Provided text
++++++++

Deepstar Experimental VIV Program

Lake Tests
(Nov 2003, Spring 2004)
Lake Seneca, New York

Click here to view video footage from Seneca in November 2003 (62 mb)
Offshore Tests
(Summer 2004)
Gulf stream current

Motivating questions

  • Does lock-in occur at high mode number in uniform flows or sheared flow?
  • How is the boundary between single and multi-mode behavior affected by mode number, shear, and damping?
  • What is the relative contribution of in-line and cross-flow response to up-crossing frequency, stress amplitude, and fatigue damage rate?
  • How much fairing coverage is required to prevent significant VIV?
  • Can we measure hydrodynamic damping during VIV?
  • How does mean Cd vary with A/D and the number of participating modes.

  • Deciding on experimental program

    The desire for ease of mechanical handling together with a long fatigue life ultimately lead to the selection of a fiberglass coil tubing pipe for the testing program. The type of instrumentation was selected to be a network of triaxial accelerometers. This was decided after an investigation into various state-of-the-art technologies and whether they can be easily implemented.

    Offshore Tests - The Gulf Stream Test: Overview (Miami II)

++++++++

How to complete this task
According to the Deepstar Experimental VIV Program page, what kind of pipe was ultimately selected for the testing program?

++++++++

First-principles data

At the PBEsol level, In substituting for Au in BaAuGe in P63/mmc (1 in 8) shows a near-Fermi-level density of states (DOS, window half-width ≈ 0.4 eV) of 0.662 states/eV per atom.
According to r²SCAN, Ni replacing Tl (site 1 of 2) in RbScTl$_{2}$Cl$_{6}$ in R3, No. 146 (1 in 6) has a calculated largest spacing between adjacent energy levels near the Fermi level of 0.968 eV and a calculated energy gap between occupied and unoccupied states of 0.000 eV.
At the HSE06 level, MgLaYAl in F$\bar{4}$3m, No. 216 shows a near-Fermi-level density of states (DOS, window half-width ≈ 0.2 eV) of 0.452 states/eV per atom and an average Fermi velocity of 4.263 10⁵ m/s.
At the r2SCAN+rVV10 level, Ti substituting for Nb in FeNbGe2 in P4/nmm (1 in 8) shows a near-Fermi-level density of states (DOS, window half-width ≈ 0.4 eV) of 0.363 states/eV per atom, a spin polarization near the Fermi level of -29.58 %, a total magnetization of the cell of 23.26 Bohr magnetons and a maximum local spin moment of 2.882 Bohr magnetons.
According to PBEsol, the (110) surface of V2Ru2Ga in Cmcm (8.9 Å film) has a near-Fermi-level density of states (DOS, window half-width ≈ 0.2 eV) of 0.833 states/eV per atom.
According to HSE06, V$_{2}$W(10$\bar{1}$0) in P6$_{3}$/mmc, No. 194 (8.5 Å film) has a near-Fermi-level density of states (DOS, window half-width ≈ 0.2 eV) of 0.604 states/eV per atom.
According to HISS, NaMn$_{3}$O$_{6}$(010) in C2/m, No. 12 (12.6 Å film) has a calculated energy band gap of 2.32 eV.
According to optB88-vdW, La replacing Y (site 3 of 3) in Mg$_{4}$Y$_{5}$Ag in P4/mmm, No. 123 (1 in 20) (remark: doubtful: it includes the strain energy of another functional's geometry) has a ΔE$_{sub}$ of 0.13 eV.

++++++++

Written reply
A fiberglass coil tubing pipe.